Preserving Local Fruit: Frequently Asked Questions (FAQs)

Here are some common questions from local preservers:

  1. How do I make a low sugar version of my favorite preserve?
  2. Is there a consensus in the group on the subject of using a pressure cooker vs. hot water bath to can Tomatoes?
  3. Can you recommend the best pressure canner to purchase?
  4. A woman asked us if she can make wine vinegar out of wine her friend gave her. It is a very old wine and doesn't taste agreeable to her. I remembered that you made different kinds of vinegar, and I wanted to know how you did it.

 

  1. How do I make a low sugar version of my favorite preserve?

    A: Sugar is a very powerful preservative.  When making low sugar preserves, acid is included as a preserving agent to offset the fact that you've lowered the sugar's preserving power.

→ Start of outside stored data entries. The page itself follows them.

Estimates for ideal, clean interfaces

We ran ML-r2SCAN+rVV10 on a film of Cu(100) [Fm-3m] on ZnSiAs2(100) [I-42d] (remark: this method failed a lab check: work of separation) and found that its ideal work of separation (W_sep) is 1.56 J/m^2.

We ran ML-r2SCAN+rVV10 on a film of ThTe(111) [Pm-3m] on Sn(110) [I41/amd] and found that its ideal work of separation (W_sep) is 2.14 J/m^2.

When a film of SrCaGe(001) [Pnma] on AgGaS2(110) [I-42d] is calculated with ML-r2SCAN+rVV10, the ideal work of separation (W_sep) is 1.2 J/m^2.

When a film of V2AlC(10-10) [P63/mmc] on AuZn(100) [Pm-3m] is calculated with ML-r2SCAN+rVV10, the ideal work of separation (W_sep) is 2.3 J/m^2.

When a film of Nb3Te4(10-10) [P63/m] on NdCd(100) [Pm-3m] is calculated with ML-r2SCAN+rVV10, the ideal work of separation (W_sep) is 1.86 J/m^2.

When Im-3m Na(110) on I4/mcm Hf2Ge(112) is calculated with ML-r2SCAN+rVV10, the ideal work of separation (W_sep) is 1.2 J/m^2.

We ran ML-r2SCAN+rVV10 on P63/mmc Nb2GaC(0001) on Fddd TiSi2(001) and found that its ideal work of separation (W_sep) is 4.62 J/m^2.

When a film of YAg(100) [Pm-3m] on CrGeTe3(0001) [R-3] is calculated with ML-r2SCAN+rVV10 (remark: this method failed a lab check: work of separation), the ideal work of separation (W_sep) is 1.93 J/m^2.

We ran ML-r2SCAN+rVV10 on Pm-3m MgAg(110) on I4/m Ti5Se4(100) and found that its ideal work of separation (W_sep) is 0.89 J/m^2.

When a film of CuInS2(110) [I-42d] on TlInSe2(110) [I4/mcm] is calculated with ML-r2SCAN+rVV10, the ideal work of separation (W_sep) is 0.92 J/m^2.

We ran ML-r2SCAN+rVV10 on a film of SrTl(111) [Pm-3m] on AlPO4(0001) [P3121] (remark: this method failed a lab check: work of separation) and found that its ideal work of separation (W_sep) is 1.78 J/m^2.

We ran ML-r2SCAN+rVV10 on a film of WN(10-12) [P-6m2] on Ti3AlC(100) [Pm-3m] and found that its ideal work of separation (W_sep) is 4.77 J/m^2.

When a film of MnIr(110) [P4/mmm] on Ca(110) [Fm-3m] is calculated with ML-r2SCAN+rVV10, the ideal work of separation (W_sep) is 2.62 J/m^2.

When a film of MoSi2(101) [I4/mmm] on CaGa4O7(20-1) [C2/c] is calculated with ML-r2SCAN+rVV10 (remark: this method failed a lab check: work of separation), the ideal work of separation (W_sep) is 2.02 J/m^2.

We ran ML-r2SCAN+rVV10 on a film of NiAl(110) [Pm-3m] on NaCl(110) [Fm-3m] (remark: this method failed a lab check: work of separation) and found that its ideal work of separation (W_sep) is 0.38 J/m^2.

We ran ML-r2SCAN+rVV10 on a film of TiP2S6(100) [Fdd2] on BaTe2(101) [I4/mcm] and found that its ideal work of separation (W_sep) is 0.28 J/m^2.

Surrogate-model predictions

When migration of the N interstitial in zinc telluride (F$\bar{4}$3m, cubic) (zinc-blende, q = -3) is calculated with ML-predicted r2SCAN, the migration barrier is 1.4 eV. We ran estimated r2SCAN on the vanadium–vacancy pair moving on the Si sublattice in elemental silicon (Fd$\bar{3}$m, cubic) (diamond-cubic, q = +2) and found that its migration barrier is 1.78 eV. When the complex formed by Zr-site Al and the Co interstitial in hafnium zirconate (Pc, monoclinic) (ordered alloy phase) is calculated with estimated HSE06, the association energy (> 0 is attractive) for Al$_\text{Zr}^{1-}$ + Co$_\text{i}^{2+}$ → (Al$_\text{Zr}$–Co$_\text{i}$)$^{1+}$ is 1.15 eV. When the complex formed by Si-site C and Si-site Ca in β-trisilicon tetranitride is calculated with ML-predicted HSE06 (remark: shallow levels aren't counted), the (1-/2-) double acceptor level below the conduction band is 3.59 eV.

    Unless you're able to test pH, stick to the commercially available low-sugar pectins and recipes.  Do not simply reduce the amount of sugar in a recipe. 

    Low acid fruit like apricots and figs should be pH tested even after following commercially available pectin and recipes.  The judges at the California State Fair, will often test these preserves to ensure that they are safe before they taste them.

     

  2.  Is there a consensus in the group on the subject of using a pressure cooker vs. hot water bath to can Tomatoes?

    A: I don't know if there is a "consensus"... However with the boiling water bath (BWB) times being increased by the USDA to be so darn long, pressure cookers are definitely time savers, energy savers, and keep the kitchen cooler during the summer when you're canning tomatoes.

    The other advantage is that since you're pressure canning, you don't have to add a lot of extra acidity to ensure that the tomatoes are acid enough to BWB can. So, you can better preserve the original flavors of the tomato.

    The risk to BWB processing and part of reason that the processing times have been increasing is that tomatoes are being bred to be sweeter and less and less acidic, many of the modern tomatoes are on the borderline of being considered acid-foods and we've measured many to be clearly non-acid. So, you could be inadvertently creating a situation perfect for botulism to grow by BWB canning a non-acid tomato. The amount of acid that you need to safely BWB can a non-acid tomato is considerable -- enough to change the flavor, and unless you're pH testing, you won't know if you have enough.

    Our recommendations for canning tomatoes are:
    1 - Pressure can
    2 - pH test if you're going to BWB
    3 - Freeze, dehydrate or consider another alternative if you're not able to do either of the above.

    For reference information on preserving and pressure canning see our Resources page.  There you'll find a link to the latest guidelines from the USDA on canning and preserving of all types.
     

  3. Can you recommend the best pressure canner to purchase?

     A: At our last preserving from the garden meeting we talked about equipment and I handed out a chart (revised 2008) comparing different pressure canners from another UCCE organization.

    There are only a few companies left that make pressure canners. They are all good. If you plan to do a lot of canning it's worthwhile to get a pressure canner (not a pressure cooker) with a dial pressure gauge.  After that, just choose based upon the volume that will suit your needs. They are not expensive as large pots go and well worth it IMHO.

  4. A woman asked if she can make wine vinegar out of wine her friend gave her. It is a very old wine and doesn't taste agreeable to her. I remembered that you made different kinds of vinegar, and I wanted to know how you did it.

    A:  The wine may have already started to turn into vinegar. Vinegar mother does occur naturally, however if you'd like to help it along, you can get vinegar mother from most wine or beer making shops. I find the shops to be very helpful, there are a few books out there and instructions you can find on the internet but it's pretty easy. Just stick the mother in with the wine in an open glass/nonreactive container and let sit for a few months. There will be a thick layer that forms on the top of the wine. I like to remove it before it sinks because it can change the flavor. You can keep adding wine or it will stop on it's own when the alcohol has all turned into acetic acid.

    The vinegar that Village Harvest makes available for sale is a flavored vinegar using commercial vinegar and fruit.